Diary: Something tells me that today is going to be the longest day of my life…

So I had a bit of a rude awakening this morning when I woke up. My morning routine started as usual, me rolling around in bed for about a half hour not wanting to actually wake up, saying a morning prayer (I really needed it today), taking my ‘One-a-day’ gummy vitamins which are conveniently next to my bed and then, once my brain is fully alert and my eyes well-adjusted to the sunlight shining in through my window, I checked my email. I was already expecting an email from the manager of my school in Korea answering a few of my questions that I had sent her 2 days ago. However there were 3 emails from her and the one that immediately caught my eye was the one whose subject line read: “It is urgent (From YBM ECC) Your flight schedule is changed!!!” And as you would expect from reading that, my original flight, which was scheduled for March 21st, is now changed for March 20th at 5:30am! So basically, I have to be ready to go to the airport tonight! And while it may not seem like a big deal to most people, for me, someone who leaves EVERYTHING to the last minute and likes to procrastinate, this is extremely unsettling news. I have been forced into PANIC-MODE!
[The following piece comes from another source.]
Estimates for ideal, clean interfaces

When Zr3Te(100) on NbC(100) is calculated with ML-r2SCAN+rVV10, the work per unit area to separate the interface into two free surfaces is 2.27 J m-2. When Lu(10-11) on Cu(110) is calculated with ML-r2SCAN+rVV10, the work per unit area to separate the interface into two free surfaces is 3.45 J m-2. We ran ML-r2SCAN+rVV10 on TiAl(110) on LaPb3(100) and found that its work per unit area to separate the interface into two free surfaces is 1.78 J m-2. When TbZn(110) on InF3(0001) is calculated with ML-r2SCAN+rVV10 (remark: this method failed a lab check: work of separation), the work per unit area to separate the interface into two free surfaces is 2.74 J m-2. We ran ML-r2SCAN+rVV10 on Cd(10-10) on bcc W(100) and found that its work per unit area to separate the interface into two free surfaces is 3.02 J m-2. We ran ML-r2SCAN+rVV10 on Sc2C(01-11) on RbCl(100) (remark: this method failed a lab check: work of separation) and found that its work per unit area to separate the interface into two free surfaces is 0.39 J m-2. When Mg2PN3(100) on RuGa2(001) is calculated with ML-r2SCAN+rVV10, the work per unit area to separate the interface into two free surfaces is 1.22 J m-2. We ran ML-r2SCAN+rVV10 on a film of Bi(0001) on BaWO4(001) (scheelite type) (remark: this method failed a lab check: a work of adhesion's change between two substrates) and found that its reversible work per unit area to separate the interface into two free surfaces is 0.27 J m-2. We ran ML-r2SCAN+rVV10 on a film of Nb(110) on GeO2(100) (rutile structure) (remark: this method failed a lab check: a work of adhesion's change between two substrates) and found that its reversible work per unit area to separate the interface into two free surfaces is 3.64 J m-2. When NbGe2(10-10) on Hf(0001) is calculated with ML-r2SCAN+rVV10, the work per unit area to separate the interface into two free surfaces is 3.79 J m-2. We ran ML-r2SCAN+rVV10 on P63mc Ru7B3(10-10) on I4/m Nb5Te4(110) and found that its work per unit area to separate the interface into two free surfaces is 2.4 J m-2. We ran ML-r2SCAN+rVV10 on I4/mcm Mo5Si3(101) on Fm-3m Pb(111) and found that its work per unit area to separate the interface into two free surfaces is 2.05 J m-2. We ran ML-r2SCAN+rVV10 on P4/mbm V3B2(100) on P42/mnm RuO2(100) and found that its work per unit area to separate the interface into two free surfaces is 5.48 J m-2. When Sr2GeSe4(010) on LiTa3O8(110) is calculated with ML-r2SCAN+rVV10, the work per unit area to separate the interface into two free surfaces is 0.63 J m-2. We ran ML-r2SCAN+rVV10 on Ti(10-10) on KBrO3(11-20) (remark: this method failed a lab check: work of separation) and found that its work per unit area to separate the interface into two free surfaces is 8.32 J m-2. When a film of Pt3Sn(111) on YVO4(100) (zircon type) is calculated with ML-r2SCAN+rVV10 (remark: this method failed a lab check: a work of adhesion's change between two substrates), the reversible work per unit area to separate the interface into two free surfaces is 0.63 J m-2.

So basically, my anxiety level is through the roof, and I feel like i’m not mentally prepared for this long journey. It’s seriously going to take every bit of good out of me. Honestly, I don’t even have time to be writing this, why am I writing this?? Seriously! I have no time to be sitting around. Here’s whats going on in my head right now: I know I am going to end up forgetting something, I know that tonight I’m going to be crying my heart out as I leave my family behind for a year, I know I am going to be overtired from not sleeping on the plane, I know I’ll be stressed out running from flight to flight (Deer Lake -> Toronto -> Vancouver -> Tokyo -> Incheon) and also, I know I’ll be so nervous about the crazy week (of orientation) I’m going to have once I actually arrive in Korea. Just thinking about all of this makes me want to run and hide under my bed until it’s all over. I mean, I love travelling, airports don’t bother me, airplanes for the most part don’t bother me, unlike most people, I enjoy plane food, and I’m totally cool and experienced with travelling alone… but for some reason, right here, right now, all of this stuff seems overwhelming and impossible.

My life here at home as of late has been me lazing around all day and eating whatever I want whenever I want and hanging out with my family. My stress level is non-existent. So being exposed to all of this at once is going to be really hard on me since I’m not used to it but I’m sure I’ll make it.

As far as whats left to do: Finish packing, shower, visit my Nan (who is 92 years old ㅠㅠ) give her the cookies I made her and have a cup of tea with her, briefly meet up with one of my friends, buy some last minute things at the drugstore, charge up all of my things, and get my Dad to finish fixing my glasses. I think that’s all. I hope that’s all!

I’m not sure when I’ll update this again, maybe when I arrive in Korea. Wish me luck on my travels, I’ll seriously need it!